Sometimes they result in an event that can take the whole shebang—data center, critical function, or application—offline for an extended and unexpected period of time.
As the staff scrambles to restore order, you ponder what has occurred and why.
Looking for causes (and people to blame)
The cause is shortly identified as a single point of failure.
You are surprised and angry that there was a service interruption. But you are also irked. You know that if you had known about that weak spot, the situation would have been entirely preventable.
You, as the technology executive, CIO, or IT manager are the one person that everyone depends on.
You are never thanked when it works.
And you are always called when it doesn’t.
So, recalling from some experiences of my own, here are some hints that could save you from yourself:
Routers, switches, and ATMs
When the power blinks or is interrupted, the router, communications switch, or ATM will go offline. Many of these devices will not restore themselves when they trip offline after a power blink. Consequently the branch location, office, or ATM will sit there, idle, until the device is re-booted or reset.
To prevent the blink or short power outage and the undesirable outcome, a small UPS will suffice. (That’s short for uninterruptable power supply, and you should get one with a duration rating of four hours.) Just be sure that when you install this UPS that you connect it into the plug that says “battery and surge” protection.
Note: Every router, switch, and ATM should have an UPS battery back-up—and a schedule for replacing the battery.
Virtualized services and services
Using a server for multiple applications is a cost-effective tool. Too often, however, the concept of virtualization is misunderstood.
Just because you have multiple servers and virtualized applications does not translate to easy restoration if the hardware fails.
More importantly, systems that are configured to auto-failure may not be able to handle the increased volume.
Just to make sure, use the Wombat’s Rule of 300!
Here is how it works. Add up the total computing demand of all of the applications you are running. Now multiply that by 300%. A single server should have that capacity, so that if any server should fail, any one of your servers can still manage the load, and give you time to find another replacement server without creating a cascading failure.

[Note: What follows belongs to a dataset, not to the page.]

First-principles data

With PBE+D3(BJ), we obtain for a sheet of Sn2Ge2SeS7 (remark: doubtful: it includes the strain energy of another functional's geometry) an E_mix (reference: SnGeSe4 and SnGeS4 sheets of the same type) of 1.365 meV atom⁻¹. With DFT (r2SCAN), we obtain for a (100)-oriented surface of TaNbN (space group P4/nmm, no. 129) (6.3 Å film) an electron work function of 3.57 eV. Calculations on Mo4S4SeTe3 (space group P3m1, no. 156) with DFT (r2SCAN) yield a computed E_gap (HOMO-LUMO) of 0.057 eV. Calculations on a (11-20)-oriented surface of wurtzite InN (3.5 Å film) with DFT (LDA) yield a surface energy σ of 1.40 J/m². With LAK, we obtain for K3NaBa2Sn2O8 (space group P1) (remark: doubtful: it includes the strain energy of another functional's geometry) a mixing energy relative to K2BaSnO4 and Na2BaSnO4 in the C2/m structure of 10.44 meV atom⁻¹. With DFT-PBE, we obtain for a (010)-oriented surface of FeNiB2 (space group Amm2, no. 38) (4.4 Å film) an average nearest-neighbor distance of 1.932 Å, a slab thickness between the outermost nuclei of 2.925 Å and a shortest interatomic distance of 1.743 Å. Calculations on In3Al3P2Sb4 (space group P3m1, no. 156) with DFT (LDA) yield a computed E_gap (HOMO-LUMO) of 0.000 eV. With DFT-PBE, we obtain for a (110)-oriented surface of LiPdGa2 (space group Fm-3m, no. 225) (4.4 Å film) a surface energy σ of 0.73 J/m². Calculations on a (100)-oriented surface of polar orthorhombic ZrO2 (10.6 Å film) with DFT-PBE yield an IP of 7.08 eV. With DFT (r2SCAN), we obtain for a (110)-oriented surface of MgAgAs-type TiPtGe (4.2 Å film) an EA of 4.09 eV. Calculations on a (110)-oriented surface of zinc-blende GaAs (12.1 Å film) with PBEsol+D3(BJ) yield an EA of 3.96 eV. Experiment gives the (110) surface of GaAs (F-43m) an electron affinity of 4.07 eV (single crystal, (110) face, photoelectric threshold minus gap). With vdW-DF-C09, we obtain for a (10-10)-oriented surface of BaZnO2 (space group P3121, no. 152) (11.9 Å film) a computed direct band gap of 2.150 eV. Calculations on the neutral V_Sb defect in In4PAs2Sb (space group Pmm2, no. 25) (32-atom cell) with PBEsol0 yield a computed E_gap (HOMO-LUMO) of 1.005 eV and a maximum site-projected spin moment of 0.044 μ_B. With DFT-PBE, we obtain for a (11-20)-oriented surface of w-AlN (9.3 Å film) a computed direct band gap of 3.013 eV. Experimentally, bulk AlN (2H, P63mc) has a band gap of 6.2 eV (direct). With DFT-PBEsol, we obtain for the P_O defect (3-fold site) in MgTiO3 (space group C2/m, no. 12) (1 in 18) a total spin magnetic moment of the cell of 1 μ_B and a maximum site-projected spin moment of 0.327 μ_B. With PBEsol+D3, we obtain for MgCd2S2Se (space group P3m1, no. 156) a computed bandgap energy of 1.41 eV.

This situation should be constantly monitored as applications grow. Virtual failover events can create a catastrophic and cascading incident.
That will take out all of your servers when the remaining server is unable to handle the load.
Finally, almost every major event can be avoided with the implementation of a simple solution. It is just a matter of talking about it with your staff.
Start by being philosophical:
How can our system go down?
Let me count the ways!
In other words, knowing what you don’t know!